The client random value does not need the same quality of randomness that would 
be desired for a private key generation process – especially a long term key.  
I would need to sit down and think about it, but it is quite possible that a 
counter would work for the client random value.  The main thing you want with 
this is non-repeating so that the final secret is always uniquely generated.  
There have been cases where time has been part of this random value and I don’t 
believe that it makes the final key any less secure.

 

Jim

 

 

From: Ace [mailto:[email protected]] On Behalf Of Samuel Erdtman
Sent: Monday, June 06, 2016 9:58 PM
To: Julien Vermillard <[email protected]>
Cc: [email protected]
Subject: Re: [Ace] Constrained Environment PKI enrollment

 

Okay so there needs to be some sort of random number generation for the TLS-PSK 
handshake, I was not aware of that. (is the requirements on it as rigor as for 
the key generation)

The other reason I could think of that is kind of mentioned previously, it is 
the "quality" of the generated key, in some deployments, FIPS certified key 
generation is required and that could be easier to guarantee server-side.

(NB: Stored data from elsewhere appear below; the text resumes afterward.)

Zn 10.418 9.345 -2.886
Se 0.016 9.141 -1.551
Se 8.289 9.261 -1.553
Se 4.123 9.207 -1.496
As 3.953 13.592 -1.508
As 8.496 13.685 -1.54
As 8.354 5.326 -1.425
As 12.499 5.316 -1.36
As 4.175 5.364 -1.405
In 0.333 11.528 -0.273
In 8.441 11.522 -0.073
Zn 4.211 15.509 -0.077
Zn 8.32 15.604 -0.101
In 12.447 3.099 0.025
Zn 8.28 7.313 -0.029
In 4.194 11.475 -0.008
In 4.108 3.198 0.054
In 8.36 3.168 0.058
Zn 0.042 7.301 0.068
Zn 4.057 7.282 0.098
Zn 12.483 16.069 0.291
Se 10.369 7.462 1.277
As 10.648 11.362 1.309
Se 6.217 7.387 1.402
As 6.224 2.983 1.533
Se 2.025 7.18 1.535
As 6.335 11.284 1.457
As 2.009 2.976 1.583
As 10.413 3.069 1.641
As 2.156 11.167 1.579
Zn 10.422 9.405 2.766
Zn 2.162 9.177 2.924
Zn 6.265 9.348 2.931
In 6.219 5.188 2.957
In 10.917 5.414 2.977
In 1.356 4.865 3.383
Se 12.495 9.23 4.241
Se 8.393 9.318 4.271
Se 4.197 9.26 4.371

One As vacancy (As11In12Se12Zn12, charge -2, atomic moments summing to 0.6 μB), relaxed in r2SCAN+rVV10:
47
Lattice="0 8.3104 -5.8352 0 8.3104 5.8352 12.5062 0 0" pbc="T T T"
Se 1.875 7.226 -4.653
Se 6.18 7.369 -4.435
Se 10.33 7.426 -4.418
In 2.037 5.111 -2.986
In 10.457 5.151 -2.973
Zn 2.01 9.16 -3.044
In 6.257 5.145 -2.917
Zn 6.243 9.314 -2.874
Zn 10.476 9.407 -2.92
Se 4.118 9.199 -1.557
Se 0.031 9.113 -1.543
Se 8.344 9.253 -1.506
As 4.105 13.588 -1.455
As 8.427 13.687 -1.455
As 0.001 5.328 -1.379
As 4.136 5.335 -1.429
As 8.373 5.327 -1.404
In 0.105 11.642 -0.48
Zn 12.14 15.524 -0.338
In 4.174 3.122 -0.024
Zn 4.121 7.29 0.038
Zn 8.406 7.294 0.025
In 4.154 11.424 -0.001
In 8.375 11.516 -0.015
Zn 4.087 15.535 -0.025
Zn 8.262 15.596 0.004
In 12.49 3.152 0.084
Zn 0.003 7.276 0.09
In 8.496 3.227 0.17
Se 6.265 7.372 1.386
As 1.991 11.247 1.421
As 10.576 11.34 1.351
As 2.125 2.909 1.526
As 6.276 2.964 1.514
Se 2.076 7.261 1.479
Se 10.444 7.351 1.465
As 6.274 11.254 1.51
As 10.546 3.272 1.829
Zn 10.431 9.403 2.82
In 6.272 5.163 2.931
Zn 2.065 9.294 2.868
Zn 6.317 9.311 2.969
In 1.72 4.965 3.195
In 11.054 5.536 3.622
Se 4.174 9.218 4.288
Se 12.476 9.333 4.28
Se 8.409 9.335 4.377

One As vacancy (As11In12Se12Zn12, charge -4, atomic moments summing to 0.5 μB), relaxed in r2SCAN+rVV10:
47
Lattice="0 8.3104 -5.8352 0 8.3104 5.8352 12.5062 0 0" pbc="T T T"
Se 2.028 7.291 -4.489
Se 6.231 7.36 -4.439
Se 10.361 7.414 -4.398
Zn 2.013 9.249 -2.974
In 2.073 5.133 -2.929
In 6.261 5.143 -2.911
In 10.439 5.183 -2.938
Zn 6.242 9.343 -2.903
Zn 10.495 9.391 -2.924
Se 4.157 9.247 -1.528
Se 0.026 9.328 -1.491
Se 8.325 9.295 -1.521
As 3.986 13.6 -1.501
As 8.52 13.671 -1.512
As 0.001 5.315 -1.359
As 4.172 5.326 -1.386
As 8.345 5.325 -1.38
In 0.087 12.093 -0.277
Zn 12.296 14.963 -0.277
In 12.478 3.019 -0.008
In 4.14 3.098 0.003
Zn 4.157 7.313 0.029
Zn 8.342 7.332 -0.008
Zn 0.005 7.368 -0.034
In 4.087 11.477 0.022
In 8.431 11.542 0.004
Zn 4.12 15.504 -0.003
Zn 8.337 15.547 0
In 8.445 3.141 0.091
Se 10.404 7.421 1.331
Se 2.092 7.332 1.376
Se 6.261 7.352 1.41
As 2.085 2.954 1.523
As 6.26 2.996 1.512
As 1.981 11.245 1.524
As 6.267 11.283 1.474
As 10.572 11.326 1.463
As 10.483 3.174 1.685
Zn 2.016 9.263 2.914
Zn 6.281 9.325 2.928
Zn 10.489 9.351 2.865
In 6.254 5.15 3.047
In 1.514 5.081 3.132
In 11.114 5.469 3.294
Se 4.179 9.201 4.297
Se 8.371 9.262 4.316
Se 12.478 9.065 4.358

One Zn vacancy (As12In12Se12Zn11, charge -2), relaxed in r2SCAN+rVV10:
47
Lattice="0 8.3104 -5.8352 0 8.3104 5.8352 12.5062 0 0" pbc="T T T"
Se 2.085 7.374 -4.443
Se 6.257 7.378 -4.431
Se 10.427 7.369 -4.445
In 1.967 5.161 -2.875
In 6.258 5.16 -2.907
In 10.551 5.159 -2.872
Zn 1.961 9.338 -2.897
Zn 6.252 9.334 -2.885
Zn 10.517 9.331 -2.9
Se 12.494 9.118 -1.47
Se 4.143 9.243 -1.536
Se 8.358 9.241 -1.528
As 4.15 5.358 -1.417
As 8.366 5.357 -1.417
As 0.003 13.637 -1.408
As 4.156 13.633 -1.393
As 8.362 13.632 -1.395
As 0.007 5.614 -1.246
In 0.001 3.25 -0.116
In 12.503 11.357 -0.101
In 4.149 3.159 -0.005
In 8.358 3.159 -0.007
In 4.136 11.429 0.006
In 8.367 11.431 0.008
Zn 0.004 15.618 -0.006
Zn 4.164 15.601 0.018
Zn 8.35 15.598 0.018
Zn 4.136 7.303 0.068
Zn 8.382 7.297 0.073
Se 2.072 7.368 1.347
Se 10.45 7.369 1.343
Se 6.258 7.375 1.4
As 2.053 2.986 1.506
As 6.254 2.982 1.516
As 10.454 2.984 1.504
As 2.047 11.279 1.53
As 6.251 11.275 1.515
As 10.456 11.277 1.533
In 10.433 5.237 2.848
In 2.084 5.237 2.854
In 6.259 5.176 2.933
Zn 2.088 9.243 2.874
Zn 10.414 9.241 2.876
Zn 6.253 9.316 2.944
Se 4.166 9.246 4.324
Se 8.333 9.243 4.327
Se 12.502 9.255 4.3

One In vacancy (As12In11Se12Zn12, charge -3), loosely relaxed in r2SCAN+rVV10:
47
Lattice="0 8.3104 -5.8352 0 8.3104 5.8352 12.5062 0 0" pbc="T T T"
Se 2.074 7.392 -4.418
Se 6.255 7.37 -4.438
Se 10.432 7.394 -4.42
Zn 2.038 9.497 -3.006
Zn 10.424 9.507 -3.009
In 6.257 5.168 -2.865
Zn 6.244 9.362 -2.907
In 1.938 5.213 -2.827
In 10.569 5.217 -2.828
Se 12.491 9.241 -1.517
Se 4.142 9.265 -1.536
Se 8.345 9.266 -1.529
As 4.139 5.32 -1.389
As 8.372 5.319 -1.385
As 4.132 13.641 -1.43
As 8.378 13.646 -1.431
As 0.004 13.664 -1.385
As 12.504 5.009 -1.152
Zn 12.504 7.179 -0.127
Zn 12.503 15.692 -0.055
Zn 4.131 7.296 0.013
Zn 8.378 7.294 0.014
In 12.504 11.443 -0.001
In 4.134 11.458 0.009
In 8.365 11.464 0.009
Zn 4.133 15.606 0.009
Zn 8.377 15.61 0.005
In 3.985 3.139 0.116
In 8.514 3.139 0.123
As 1.663 3.006 1.282
As 10.834 3.013 1.288
Se 2.061 7.372 1.4
Se 6.255 7.385 1.395
Se 10.442 7.376 1.405
As 6.248 2.983 1.466
As 6.25 11.293 1.522
As 2.076 11.297 1.568
As 10.425 11.304 1.567
In 2.039 5.047 2.829
In 10.474 5.055 2.833
In 6.256 5.151 2.916
Zn 1.968 9.287 2.975
Zn 6.253 9.326 2.964
Zn 10.539 9.298 2.976
Se 4.157 9.258 4.328
Se 8.352 9.264 4.327
Se 0.001 9.367 4.405

One In vacancy (As12In11Se12Zn12, charge -2, atomic moments summing to 0.6 μB), loosely relaxed in r2SCAN+rVV10:
47
Lattice="0 8.3104 -5.8352 0 8.3104 5.8352 12.5062 0 0" pbc="T T T"
Se 2.057 7.372 -4.405
Se 6.246 7.366 -4.444
Se 10.429 7.391 -4.439
Zn 2.04 9.434 -2.967
Zn 10.498 9.424 -2.975
In 6.239 5.161 -2.887
Zn 6.254 9.362 -2.922
In 1.916 5.177 -2.827
In 10.573 5.222 -2.839
Se 8.37 9.281 -1.564
Se 0.007 9.227 -1.487
Se 4.157 9.269 -1.544
As 4.121 5.332 -1.398
As 8.366 5.353 -1.413
As 4.136 13.642 -1.438
As 8.367 13.636 -1.439
As 0.004 13.677 -1.367
As 12.481 4.982 -1.113
Zn 12.503 7.164 -0.108
Zn 0.003 15.709 -0.057
In 8.517 3.16 0.032
Zn 4.128 7.301 0.012
Zn 8.367 7.313 0.007
In 12.501 11.45 0.008
In 4.141 11.462 0.002
In 8.368 11.458 0.008
Zn 4.115 15.597 0.023
Zn 8.361 15.605 0.003
In 3.982 3.138 0.053
As 1.686 2.992 1.367
As 6.255 2.988 1.449
As 10.817 3.016 1.355
Se 2.065 7.38 1.4
Se 6.251 7.398 1.383
Se 10.436 7.395 1.39
As 6.253 11.281 1.519
As 2.08 11.287 1.557
As 10.424 11.308 1.571
In 2.025 5.097 2.848
In 10.486 5.122 2.85
In 6.251 5.161 2.893
Zn 1.964 9.291 2.978
Zn 6.249 9.323 2.971
Zn 10.548 9.304 2.976
Se 4.145 9.241 4.329
Se 8.359 9.255 4.323
Se 0.003 9.386 4.414

One interstitial Se atom (As12In12Se13Zn12, charge -2), relaxed in r2SCAN+rVV10:
49
Lattice="0 8.3104 -5.8352 0 8.3104 5.8352 12.5062 0 0" pbc="T T T"
Se 5.715 7.213 -4.725
Se 10.976 7.262 -4.674
Se 2.088 7.328 -4.391
Se 8.324 8.043 -3.492
Zn 6.261 9.18 -3.087
Zn 10.353 9.216 -3.01
In 2.09 5.136 -2.902
In 6.183 5.402 -2.905
In 10.521 5.415 -2.898
Zn 2.084 9.274 -2.844
As 0.1 13.536 -1.576
As 4.064 13.533 -1.591
Se 4.218 9.218 -1.535
Se 12.458 9.226 -1.53
As 8.346 5.477 -1.4
As 0.053 5.341 -1.298
As 4.134 5.351 -1.316
As 8.342 13.763 -1.274
Se 8.348 9.668 -1.026
Zn 0.34 15.477 -0.222
Zn 3.817 15.468 -0.232
In 4.224 3.084 -0.041
In 12.43 3.07 -0.033
In 8.331 3.239 -0.035
Zn 8.344 7.501 0.012
In 4.231 11.449 -0.046
In 12.453 11.446 -0.034
Zn 0.009 7.332 0.06
Zn 4.167 7.326 0.063
Zn 8.33 15.767 0.074
In 8.349 11.73 0.393
As 2.076 2.766 1.373
Se 2.086 7.392 1.412
Se 6.254 7.369 1.434
Se 10.43 7.375 1.436
As 2.092 11.307 1.441
As 6.267 2.973 1.531
As 10.388 2.974 1.543
As 6.148 11.419 1.698
As 10.539 11.429 1.713
In 2.077 4.993 2.639
Zn 6.254 9.333 2.915
Zn 10.417 9.337 2.918
Zn 2.086 9.388 2.877
In 6.308 5.165 2.963
In 10.375 5.172 2.96
Se 0.041 9.217 4.241
Se 4.126 9.218 4.246
Se 8.336 9.327 4.284

One interstitial Se atom (As12In12Se13Zn12, charge -1, atomic moments summing to 0.7 μB), relaxed in r2SCAN+rVV10:
49
Lattice="0 8.3104 -5.8352 0 8.3104 5.8352 12.5062 0 0" pbc="T T T"
Se 5.823 7.191 -4.771
Se 10.732 7.287 -4.572
Se 2.044 7.375 -4.459
Zn 5.906 9.226 -3.283
Se 8.093 8.335 -3.136
In 2.061 5.172 -2.972
In 6.228 5.302 -2.951
Zn 10.499 9.254 -2.998
In 10.511 5.28 -2.858
Zn 2.136 9.307 -2.88
As 4.071 13.572 -1.582
Se 0.092 9.216 -1.542
Se 4.194 9.243 -1.522
As 0.077 13.539 -1.469
As 4.133 5.402 -1.442
As 8.341 5.396 -1.411
As 0.069 5.354 -1.324
As 8.331 13.842 -1.318
Se 9.122 9.472 -0.819
Zn 3.834 15.533 -0.257
Zn 0.144 15.539 -0.157
In 4.158 3.19 -0.109
In 12.443 3.094 -0.045
In 8.318 3.171 -0.036
Zn 4.181 7.305 0.028
In 12.451 11.396 -0.004
In 4.168 11.486 -0.045
Zn 0.043 7.332 0.057
Zn 8.415 7.32 0.072
In 8.301 11.718 0.156
Zn 8.326 15.81 0.284
As 2.074 2.831 1.38
Se 2.117 7.378 1.411
Se 6.279 7.396 1.377
As 6.193 3.04 1.458
As 10.394 2.964 1.522
Se 10.502 7.278 1.488
As 2.073 11.288 1.473
As 6.193 11.34 1.576
As 10.434 11.38 1.638
In 2.037 5.028 2.706
In 6.29 5.2 2.928
Zn 6.279 9.322 2.917
Zn 10.393 9.306 2.898
Zn 2.085 9.354 2.896
In 10.408 5.107 3.002
Se 0.003 9.233 4.238
Se 4.148 9.265 4.241
Se 8.331 9.257 4.327

One interstitial As atom (As13In12Se12Zn12, charge +1), loosely relaxed in r2SCAN+rVV10:
49
Lattice="0 8.3104 -5.8352 0 8.3104 5.8352 12.5062 0 0" pbc="T T T"
Se 2.041 7.394 -4.358
Se 6.303 7.406 -4.313
Se 10.279 7.416 -4.321
In 2.049 5.146 -2.923
In 6.239 5.144 -2.908
In 10.362 5.157 -2.915
Zn 6.3 9.387 -2.87
Zn 10.29 9.388 -2.867
Zn 2.039 9.324 -2.812
Se 4.188 9.305 -1.582
Se 12.405 9.304 -1.578
As 4.145 5.306 -1.403
As 8.302 5.35 -1.378
As 12.455 5.306 -1.408
Se 8.294 9.268 -1.434
As 8.295 13.672 -1.411
As 4.188 13.587 -1.06
As 12.401 13.588 -1.058
In 4.223 3.02 -0.143
In 12.369 3.03 -0.135
Zn 4.292 7.348 -0.128
Zn 12.328 7.342 -0.124
In 8.3 3.184 0.027
Zn 8.303 7.281 0.047
In 8.296 11.49 0.004
Zn 8.281 15.601 0.045
In 0.011 11.286 0.17
In 4.073 11.284 0.169
Zn 4.253 15.648 0.232
Zn 12.335 15.654 0.228
Se 2.056 7.676 0.939
As 2.046 2.722 1.27
Se 6.221 7.368 1.413
Se 10.389 7.37 1.414
As 6.202 2.995 1.529
As 10.393 3.002 1.539
As 6.246 11.251 1.563
As 10.346 11.26 1.563
As 2.041 11.111 1.745
In 2.052 5.19 1.812
In 6.128 5.18 2.94
In 10.463 5.19 2.947
Zn 6.297 9.291 2.963
Zn 10.299 9.301 2.961
Zn 2.04 8.975 3.073
As 2.038 6.229 4.077
Se 4.223 9.093 4.313
Se 12.368 9.107 4.315
Se 8.295 9.251 4.397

But it might be that there are no absolute situations where server-side 
key-generation but rather a design option.

//Samuel

 

 

On Mon, Jun 6, 2016 at 5:05 PM, Julien Vermillard <[email protected] 
<mailto:[email protected]> > wrote:

Yes, but since you need some random numbers for doing a TLS-PSK handshake 
(ClientHello random) why a TLS-PSK client should no be able to generate ECDSA 
keys?




--
Julien Vermillard

 

On Mon, Jun 6, 2016 at 4:30 PM, Samuel Erdtman <[email protected] 
<mailto:[email protected]> > wrote:

Hi Julien,

The first one that comes to mind would be where Pre-Shared-keys are used i.e. 
symmetric keys. These keys could be factory keys used only to setup the 
PKI-keys.

If you look at EST the server generated keys is also recommended to be wrapped 
in an extra layer of encryption in addition to the transport layer security 
(DTLS/TLS). So if the transport layer security is not absolute no keys should 
be leaked.

 

//Samuel






 

On Mon, Jun 6, 2016 at 3:18 PM, Julien Vermillard <[email protected] 
<mailto:[email protected]> > wrote:

Hi Samuel,

I wonder in which scenario a RNG is safe enough for running a DTLS stack but 
not good enough for generating a ECDSA key couple?




--
Julien Vermillard

 

On Fri, Jun 3, 2016 at 5:08 PM, Samuel Erdtman <[email protected] 
<mailto:[email protected]> > wrote:

The company I previously worked for where looking into adopting EST for this 
purpose, the benefit of EST compared to cmp or scep was that it defined the 
process for server side generated keys, which could be beneficial if key 
generation would be to cumbersome for the device or if you don't trust the 
device to generate a "good" key.

 

Maybe Shahid could give sold more updates since he was helping us with this 
project



On Thursday, 2 June 2016, Julien Vermillard <[email protected] 
<mailto:[email protected]> > wrote:

Hi,

In industrial or enterprise M2M/IoT application we often use PSK for 
authentication, but more and more user want to enroll the device on their 
public key infrastructure like they does with some routers using SCEP/CMP.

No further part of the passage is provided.